Rather than wait for the issue to be addressed through mediation or arbitration, as the firm's dispute policy requires, the bank filed for a temporary restraining order to prevent the dealmakers from using that information in a way that could harm Credit Suisse. The firm also attempted to block the five from soliciting any remaining employees.

"Each of these individuals managed a different vertical within the technology investment banking group. In combination basically half - more than half of that business walked out the door," said Credit Suisse's attorney, Robert Goldstein, according to a transcript of the June 29 hearing.

The five belonged to a specialized tech group working in the bank's San Francisco office.

Though Credit Suisse won the temporary restraining order in early June, which lasted until a preliminary injunction hearing later that month, it did not at that point get the full injunction it had been seeking. Until the issue is sorted out in the private arena, the bankers are ordered not to destroy any evidence and the bank has to post a $25,000 bond to be paid out if they lose their case in mediation or arbitration.

credit suisse shadow bankers

REUTERS/Arnd Wiegmann

People walk through the entrance of the headquarters of Swiss bank Credit Suisse at the Paradeplatz square in Zurich July 25, 2013.

The firm's other injunction requests - preventing the former employees from starting work at Jefferies until they'd undergone a forensic search of their possessions, for example, or blocking them from soliciting any Credit Suisse client they had ever previously pitched - were either withdrawn by Credit Suisse on assurances the bankers would not breach their contracts, or thrown out by the judge, Hon. Shirley Werner Kornreich.

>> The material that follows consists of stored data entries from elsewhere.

step   energy/eV  volume/Å³  force/(eV/Å)  pressure/GPa  cycles
   1  -195.05332    251.026        0.2478        -0.458      20
   2  -195.05233    246.034        0.2584         1.117      13
   3  -195.08219    248.564        0.0177         0.125      16

VASP's OSZICAR for NaCuAgO2, on the final 8×4×2 k-mesh:
       N       E                     dE             d eps       ncg     rms          rms(c)
DAV:   1     0.431434125846E+04    0.43143E+04   -0.10830E+05 15016   0.230E+03
DAV:   2     0.388483221153E+03   -0.39259E+04   -0.37494E+04 14880   0.996E+02
DAV:   3    -0.218619926017E+03   -0.60710E+03   -0.56306E+03 22384   0.414E+02
DAV:   4    -0.290996320242E+03   -0.72376E+02   -0.67670E+02 24000   0.146E+02
DAV:   5    -0.294951625606E+03   -0.39553E+01   -0.38457E+01 23696   0.401E+01
DAV:   6    -0.295160898825E+03   -0.20927E+00   -0.20745E+00 25760   0.779E+00    0.426E+01
DAV:   7    -0.197605341839E+03    0.97556E+02   -0.99883E+01 24696   0.866E+01    0.323E+01
DAV:   8    -0.195800528250E+03    0.18048E+01   -0.12343E+01 25152   0.222E+01    0.242E+01
DAV:   9    -0.195126342532E+03    0.67419E+00   -0.30383E+00 25060   0.133E+01    0.148E+01
DAV:  10    -0.195077769237E+03    0.48573E-01   -0.93466E-01 22016   0.792E+00    0.706E+00
DAV:  11    -0.195081198538E+03   -0.34293E-02   -0.36886E-01 20572   0.458E+00    0.187E+00
DAV:  12    -0.195092263269E+03   -0.11065E-01   -0.52920E-02 22752   0.149E+00    0.989E-01
DAV:  13    -0.195094931651E+03   -0.26684E-02   -0.68266E-03 21908   0.683E-01    0.572E-01
DAV:  14    -0.195094505122E+03    0.42653E-03   -0.53262E-03 23184   0.561E-01    0.337E-01
DAV:  15    -0.195094391918E+03    0.11320E-03   -0.16145E-03 21760   0.307E-01    0.120E-01
DAV:  16    -0.195094390793E+03    0.11251E-05   -0.29994E-04 19128   0.123E-01    0.453E-02
DAV:  17    -0.195094389223E+03    0.15702E-05   -0.54332E-05 19936   0.566E-02
   1 F= -.19509439E+03 E0= -.19509439E+03  d E =-.436886E-26  mag=     4.0000

Na3Cu3AgAu2O6, as DFT relaxed it:
P-1; a 6.823, b 7.130, c 8.509, α 89.5, β 69.2, γ 73.9
Na 2i 0.941 0.154 0.383
Na 2i 0.393 0.849 0.282
Na 2i 0.276 0.158 0.050
Cu 2i 0.271 0.187 0.555
Cu 2i 0.069 0.810 0.111
Cu 2i 0.602 0.188 0.222
Ag 1h 0.500 0.500 0.500
Ag 1e 0.500 0.500 0.000
Au 2i 0.170 0.502 0.333
Au 2i 0.830 0.500 0.168
O 2i 0.763 0.798 0.205
O 2i 0.578 0.185 0.458
O 2i 0.372 0.819 0.017
O 2i 0.954 0.196 0.650
O 2i 0.094 0.800 0.873
O 2i 0.713 0.802 0.683
Na has 5 O at 2.28–2.38 Å; Cu has 4 O at 1.96–2.00 Å; Ag has 2 O at 2.16–2.18 Å; Au has 2 O at 2.05–2.07 Å.

The relaxation of Na3Cu3AgAu2O6 on the coarser k-mesh, printed by the script:
step   energy/eV  volume/Å³  force/(eV/Å)  pressure/GPa  cycles
   1  -414.98673    371.421        0.3168         0.204      19
   2  -415.02264    369.966        0.0378        -0.062      15

VASP's OSZICAR for Na3Cu3AgAu2O6, on the final 4×4×3 k-mesh:
       N       E                     dE             d eps       ncg     rms          rms(c)
DAV:   1     0.719817371560E+04    0.71982E+04   -0.15019E+05 19352   0.248E+03
DAV:   2     0.872313480086E+03   -0.63259E+04   -0.60479E+04 19136   0.104E+03
DAV:   3    -0.357835071749E+03   -0.12301E+04   -0.11511E+04 32464   0.541E+02
DAV:   4    -0.547407522798E+03   -0.18957E+03   -0.18011E+03 35360   0.232E+02
DAV:   5    -0.562805343375E+03   -0.15398E+02   -0.14940E+02 35272   0.767E+01
DAV:   6    -0.564119174310E+03   -0.13138E+01   -0.12958E+01 35320   0.188E+01    0.585E+01
DAV:   7    -0.417103318398E+03    0.14702E+03   -0.12084E+02 30432   0.875E+01    0.471E+01
DAV:   8    -0.414605770444E+03    0.24975E+01   -0.43819E+01 36072   0.435E+01    0.334E+01
DAV:   9    -0.414896584922E+03   -0.29081E+00   -0.55155E+00 30144   0.215E+01    0.259E+01
DAV:  10    -0.415017673311E+03   -0.12109E+00   -0.34247E+00 33632   0.104E+01    0.140E+01
DAV:  11    -0.415025051710E+03   -0.73784E-02   -0.84916E-01 24912   0.961E+00    0.468E+00
DAV:  12    -0.415049886302E+03   -0.24835E-01   -0.16491E-01 35632   0.375E+00    0.186E+00
DAV:  13    -0.415060549143E+03   -0.10663E-01   -0.59470E-02 36048   0.148E+00    0.103E+00
DAV:  14    -0.415061684275E+03   -0.11351E-02   -0.13124E-02 32744   0.109E+00    0.578E-01
DAV:  15    -0.415063160021E+03   -0.14757E-02   -0.38489E-03 27112   0.542E-01    0.359E-01
DAV:  16    -0.415063547462E+03   -0.38744E-03   -0.14638E-03 34768   0.263E-01    0.190E-01
DAV:  17    -0.415063568652E+03   -0.21191E-04   -0.47358E-04 25400   0.228E-01    0.777E-02
DAV:  18    -0.415063568641E+03    0.11350E-07   -0.17264E-04 27688   0.721E-02    0.515E-02
DAV:  19    -0.415063567492E+03    0.11492E-05   -0.91402E-06 13528   0.460E-02
   1 F= -.41506357E+03 E0= -.41506357E+03  d E =-.999012E-66  mag=     5.9996

NaCuAuO2, as DFT relaxed it:
Pnma; a 6.214, b 2.951, c 13.496, α 90.0, β 90.0, γ 90.0
Na 4c 0.137 0.750 0.580
Cu 4c 0.629 0.750 0.594
Au 4c 0.118 0.750 0.255
O 4c 0.157 0.750 0.408
O 4c 0.581 0.750 0.398
Na has 5 O at 2.31–2.35 Å; Cu has 4 O at 1.97–1.99 Å; Au has 2 O at 2.07–2.09 Å.

The relaxation of NaCuAuO2 on the coarser k-mesh, printed by the script:
step   energy/eV  volume/Å³  force/(eV/Å)  pressure/GPa  cycles
   1  -317.21257    247.967        0.3356         0.727      21
   2  -317.24105    247.646        0.0336        -0.017      17
   3  -317.24181    247.487        0.0079        -0.026      14

VASP's OSZICAR for NaCuAuO2, on the final 8×4×2 k-mesh:
       N       E                     dE             d eps       ncg     rms          rms(c)
DAV:   1     0.493208921241E+04    0.49321E+04   -0.98506E+04 15056   0.253E+03
DAV:   2     0.670125564899E+03   -0.42620E+04   -0.40518E+04 14928   0.107E+03
DAV:   3    -0.257453797145E+03   -0.92758E+03   -0.86963E+03 25392   0.580E+02
DAV:   4    -0.403482759773E+03   -0.14603E+03   -0.13912E+03 27344   0.248E+02
DAV:   5    -0.415694189085E+03   -0.12211E+02   -0.11906E+02 27400   0.853E+01
DAV:   6    -0.416678115592E+03   -0.98393E+00   -0.97472E+00 27520   0.210E+01    0.500E+01
DAV:   7    -0.319084570289E+03    0.97594E+02   -0.77784E+01 24536   0.851E+01    0.385E+01
DAV:   8    -0.317037027122E+03    0.20475E+01   -0.19405E+01 28048   0.390E+01    0.283E+01
DAV:   9    -0.317165472599E+03   -0.12845E+00   -0.44601E+00 26152   0.204E+01    0.236E+01
DAV:  10    -0.317248563805E+03   -0.83091E-01   -0.23708E+00 25576   0.206E+01    0.101E+01
DAV:  11    -0.317290128100E+03   -0.41564E-01   -0.10208E+00 21680   0.132E+01    0.455E+00
DAV:  12    -0.317281378955E+03    0.87491E-02   -0.22698E-01 27016   0.908E+00    0.195E+00
DAV:  13    -0.317294181261E+03   -0.12802E-01   -0.10935E-01 24512   0.221E+00    0.110E+00
DAV:  14    -0.317293182772E+03    0.99849E-03   -0.43482E-03 23904   0.969E-01    0.619E-01
DAV:  15    -0.317293966170E+03   -0.78340E-03   -0.71581E-03 25568   0.670E-01    0.215E-01
DAV:  16    -0.317294173651E+03   -0.20748E-03   -0.19853E-03 20240   0.432E-01    0.125E-01
DAV:  17    -0.317294198331E+03   -0.24680E-04   -0.28997E-04 24944   0.179E-01    0.662E-02
DAV:  18    -0.317294216929E+03   -0.18597E-04   -0.67624E-05 19912   0.891E-02    0.248E-02
DAV:  19    -0.317294209883E+03    0.70453E-05   -0.28786E-05 14472   0.473E-02    0.176E-02
DAV:  20    -0.317294208052E+03    0.18318E-05   -0.54730E-06  9872   0.372E-02
   1 F= -.31729421E+03 E0= -.31729421E+03  d E =-.791412E-19  mag=     3.9996

CuAgO2, as DFT relaxed it:
C2/m; a 6.016, b 2.780, c 5.858, α 90.0, β 108.7, γ 90.0
Cu 2d 0.000 0.500 0.500
Ag 2a 0.000 0.000 0.000
O 4i 0.858 0.000 0.296
Cu has 4 O at 1.85 Å; Ag has 2 O at 2.16 Å.

The relaxation of CuAgO2 on the coarser k-mesh, printed by the script:
step  energy/eV  volume/Å³  force/(eV/Å)  pressure/GPa  cycles
   1  -42.88211      48.09        0.0614        -2.159      11
   2  -42.89047     47.129        0.0598        -1.091      12
   3  -42.89956     46.293        0.0135         0.379      14
   4  -42.90092     46.411        0.0075         0.165      13

VASP's OSZICAR for CuAgO2, on the final 13×11×6 k-mesh:
       N       E                     dE             d eps       ncg     rms          rms(c)
DAV:   1    -0.429862018945E+02   -0.42986E+02   -0.13030E+00 34558   0.246E+01    0.564E+00
DAV:   2    -0.431194900655E+02   -0.13329E+00   -0.20926E+00 36556   0.347E+01    0.475E+00
DAV:   3    -0.429100934464E+02    0.20940E+00   -0.91552E-01 37412   0.222E+01    0.141E+00
DAV:   4    -0.429071439875E+02    0.29495E-02   -0.50268E-02 42448   0.365E+00    0.426E-01
DAV:   5    -0.429072953314E+02   -0.15134E-03   -0.66823E-03 50282   0.114E+00    0.215E-01
DAV:   6    -0.429073113126E+02   -0.15981E-04   -0.47560E-04 45150   0.286E-01    0.466E-02
DAV:   7    -0.429073109004E+02    0.41220E-06   -0.61748E-05 39768   0.165E-01    0.161E-02
DAV:   8    -0.429073139591E+02   -0.30587E-05   -0.14227E-05 38076   0.461E-02    0.730E-03
DAV:   9    -0.429073158448E+02   -0.18857E-05   -0.15975E-06 18514   0.166E-02    0.316E-03
DAV:  10    -0.429073155728E+02    0.27204E-06   -0.49109E-07 17310   0.159E-02
   1 F= -.42907316E+02 E0= -.42905641E+02  d E =-.334833E-02

Na3AuO3, as DFT relaxed it:
P42/mnm; a 9.216, b 9.216, c 4.526, α 90.0, β 90.0, γ 90.0
Na 8i 0.120 0.623 0.000
Na 4f 0.358 0.642 0.500
Au 4f 0.619 0.619 0.000
O 4g 0.395 0.605 0.000
O 8i 0.834 0.617 0.000
Na has 4 or 5 O at 2.24–2.63 Å; Au has 4 O at 1.99–2.06 Å.

The relaxation of Na3AuO3 on the coarser k-mesh, printed by the script:
step   energy/eV  volume/Å³  force/(eV/Å)  pressure/GPa  cycles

Four of the bankers also provided affidavits. Lester, for example, was accused of stealing information on an internet banking conference he had planned. He said the documents were used for a marketing summary, and for thank-you notes to the attendees.

Metz was accused of connecting a USB device to a Credit Suisse-issued laptop in an attempt to transfer documents, but he said the firm had never issued him a laptop and that the only computer he had at work was a desktop. Several of the bankers said in affidavits that Credit Suisse has for years disabled computers from being able to upload files onto or download files from USB drives, and that they were aware that any attempt to do so would be futile.

Other information they are accused of stealing includes contact lists and compensation information.

Ultimately, the arbitrators ruling on this will have to determine how to define what is proprietary. Is a banker's client list, for example, his property or that of his bank? Are old pitch books on an initial public offering that's finished considered trade secrets?

As for the claim that the dealmakers tried to poach other employees, the judge on June 29 said: "There is no real proof that they did. There is nothing from any of the clients or from any employees, no affidavits saying 'I was contact by any of these people.'"

The bottom line

If you're going to file for an injunction - that is, an order to hold everything on the assumption that you'll ultimately win your case - you have to be very sure that you are going to win. That's why the bank had to post a bond, to repay the bankers if they end up winning the case.

And to be certain that you're going to win, you need to have a very good case laid out - and a very specific one. The judge, meanwhile, said that Credit Suisse's "allegations are not specific enough for me to know exactly what's going on," and did not ultimately grant it the full injunction.

Of course there's still a chance the bank could get its way in mediation. That Credit Suisse didn't win the full injunction is not an indication that it won't win the ultimate case. Whether or not the five bankers stole from the bank has yet to be proved.

The case is Credit Suisse Securities USA LLC v. Stephen West, William Brady, John Metz, Robert Lester and Charles Davis, Supreme Court, New York of New York, No. 653002/2016.